After hearing all the drama and controversy going on in the yoga community this week — you know, the whole Yogaglo trying to patent their camera angles thing, and yet another famous yoga teacher thinking it is okay to have sex with students — I started questioning whether or not we should be looking at reality tv for yoga.

All the disappointment from so many people. It is sad to know that this is what yoga is coming to: lawsuits, sex scandals and vanity. My mother used to say that there is good and bad in every group of people. You can’t judge a person because of one bad apple. She was right, of course, but to take it a little deeper, there is good and bad in every person. We teach about opposites and balance. To really gain strength in our body, mind, and spirit we have to examine every aspect. The good, the bad, the light, the dark, the female, the male — this is how we achieve full balance and enlightenment.
Maybe it’s time to realize, accept and admit that we are all in this business for the same reason, to make a living. It is cool that we get to do what we love as our job (and if you are worth your salt, it is a BIG job) and, for the most part, yoga instructors are caring, moral, ethical people who would never hurt anyone. However, we are also flawed, and sometimes we may “act out” in ways that are unbecoming to a yogi or yogini.

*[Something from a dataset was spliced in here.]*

["Si", 0.8333, 0.1667, 0.227], ["C", 0.1667, 0.6667, 0.2412], ["C", 0.3333, 0.0, 0.2412], ["C", 0.1667, 0.1667, 0.2412], ["C", 0.3333, 0.5, 0.2412], ["C", 0.5, 0.8333, 0.2412], ["C", 0.5, 0.3333, 0.2412], ["C", 0.6667, 0.6667, 0.2412], ["C", 0.8333, 0.0, 0.2412], ["C", 0.6667, 0.1667, 0.2412], ["C", 0.8333, 0.5, 0.2412], ["C", 0.0, 0.8333, 0.2412], ["C", 0.0, 0.3333, 0.2412], ["H", 0.1667, 0.6667, 0.2653], ["H", 0.3333, 0.0, 0.2653], ["H", 0.1667, 0.1667, 0.2653], ["H", 0.3333, 0.5, 0.2653], ["H", 0.5, 0.8333, 0.2653], ["H", 0.5, 0.3333, 0.2653], ["H", 0.6667, 0.6667, 0.2653], ["H", 0.8333, 0.0, 0.2653], ["H", 0.6667, 0.1667, 0.2653], ["H", 0.8333, 0.5, 0.2653], ["H", 0.0, 0.8333, 0.2653], ["H", 0.0, 0.3333, 0.2653], ["Be", 0.9368, 0.8483, 0.6686], ["O", 0.3082, 0.506, 0.9157], ["Al", 0.8831, 0.189, 0.8319], ["O", 0.54, 0.5964, 0.8672], ["Be", 0.754, 0.0344, 0.8861], ["Al", 0.6816, 0.6809, 0.6779], ["O", 0.5136, 0.354, 0.7073], ["O", 0.8276, 0.1585, 0.6535], ["O", 0.3354, 0.7004, 0.9587], ["Be", 0.1088, 0.5909, 0.7585], ["Be", 0.2901, 0.072, 0.7127], ["O", 0.2348, 0.882, 0.8618], ["O", 0.4356, 0.7798, 0.7007], ["Be", 0.5769, 0.8921, 0.6806], ["O", 0.9923, 0.2915, 0.7061], ["O", 0.522, 0.5082, 0.6568], ["Al", 0.85, 0.5732, 0.8481], ["O", 0.2822, 0.4074, 0.8077], ["O", 0.4468, 0.8429, 0.8233], ["Al", 0.1254, 0.335, 0.7854], ["O", 0.4902, 0.1205, 0.8608], ["Al", 0.7147, 0.757, 0.8747], ["O", 0.9927, 0.5412, 0.7331], ["Al", 0.9857, 0.662, 0.9464], ["O", 0.0479, 0.4492, 0.7772], ["Be", 0.3677, 0.0099, 0.8812], ["O", 0.0299, 0.1868, 0.8118], ["O", 0.8327, 0.6983, 0.6524], ["Be", 0.2647, 0.366, 0.9335], ["O", 0.3637, 0.9635, 0.9145], ["O", 0.1945, 0.2137, 0.9182], ["O", 0.5149, 0.005, 0.9627], ["Be", 0.4217, 0.6287, 0.7025], ["O", 0.176, 0.3765, 0.9615], ["O", 0.7113, 0.0797, 0.814], ["O", 0.422, 0.7778, 0.8908], ["O", 0.7884, 0.1762, 0.8675], ["O", 0.043, 0.4414, 0.9037], ["O", 0.1377, 0.6913, 0.9197], ["O", 0.7681, 0.5516, 0.7073], ["O", 0.8431, 0.8241, 0.6959], ["O", 0.3815, 0.2908, 0.8465], ["O", 0.9963, 0.78, 0.7396], ["Al", 0.8797, 0.3468, 0.7419], ["Al", 0.1689, 0.5364, 0.9355], ["O", 0.9855, 0.0047, 0.9614], ["Be", 0.6182, 0.9362, 0.833], ["Al", 0.6355, 0.1524, 0.7882], ["O", 0.6813, 0.3196, 0.963], ["O", 0.0305, 0.9999, 0.6536], ["Al", 0.6702, 0.2478, 0.8722], ["O", 0.0235, 0.4748, 0.6565], ["Be", 0.9099, 0.4371, 0.8003], ["Al", 0.6619, 0.4466, 0.7915], ["Be", 0.6098, 0.5079, 0.7248], ["O", 0.5985, 0.4938, 0.9196], ["Al", 0.6707, 0.1502, 0.9428], ["Be", 0.0035, 0.5648, 0.8995], ["O", 0.2325, 0.176, 0.7007], ["Al", 0.1242, 0.4139, 0.6783], ["O", 0.8773, 0.7513, 0.8613], ["Al", 0.8113, 0.1799, 0.6905], ["O", 0.112, 0.3054, 0.8636], ["O", 0.8268, 0.6643, 0.9643], ["O", 0.4927, 0.9656, 0.6572], ["O", 0.1059, 0.0657, 0.8597], ["Al", 0.6555, 0.6468, 0.9422], ["Al", 0.1931, 0.8715, 0.7428], ["Be", 0.5251, 0.455, 0.8481], ["Al", 0.4214, 0.8008, 0.7821], ["O", 0.7324, 0.84, 0.7528], ["O", 0.5538, 0.9786, 0.7662], ["Al", 0.0714, 0.164, 0.8887], ["O", 0.6657, 0.2506, 0.9114], ["O", 0.9004, 0.0627, 0.9039], ["Al", 0.3804, 0.3568, 0.6833], ["Al", 0.3208, 0.8259, 0.6758], ["O", 0.0187, 0.5242, 0.9639], ["Al", 0.7042, 0.9886, 0.7436], ["O", 0.256, 0.5882, 0.8552], ["O", 0.299, 0.4711, 0.6952], ["O", 0.9464, 0.3753, 0.8295], ["O", 0.8457, 0.5426, 0.8085], ["O", 0.6658, 0.3296, 0.6548], ["Be", 0.4626, 0.2115, 0.8357], ["Al", 0.2015, 0.2523, 0.8355], ["Be", 0.168,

I think that what has been going on in the yoga community over the last few days is a wake-up call that maybe we aren’t as “together” as we think we are. That none of us are quite as enlightened as we would like to think. And that all of us are screwed up in our own way. I mean really, why did we come to yoga in the first place? For most of us, it was for the threefold path of health: body, mind and spirit. To try to connect the dots and create balance in an otherwise unbalanced life. Perhaps these celebrity teachers and companies came to yoga for the same reason, yet they were just better at marketing and that, in reality, they are no farther along the path than your average everyday practitioner.

Maybe it’s time we realized that being a good marketer is not the same as being enlightened. That these “enlightened” yogis and yoginis are really just like the rest of us — human.

I do believe that violating the student/teacher relationship is an exploitation. I strongly believe that this should never happen under any circumstances, because it is an imbalance of power. And that those who have been found guilty of behaving in such a way should not be allowed to teach. But then again it would mean that we would have to get government influence to make sure that ethical violations didn’t happen and, if and when they did happen, there would be consequences. But at the same time we really don’t want standards put on yoga because yoga belongs to everyone.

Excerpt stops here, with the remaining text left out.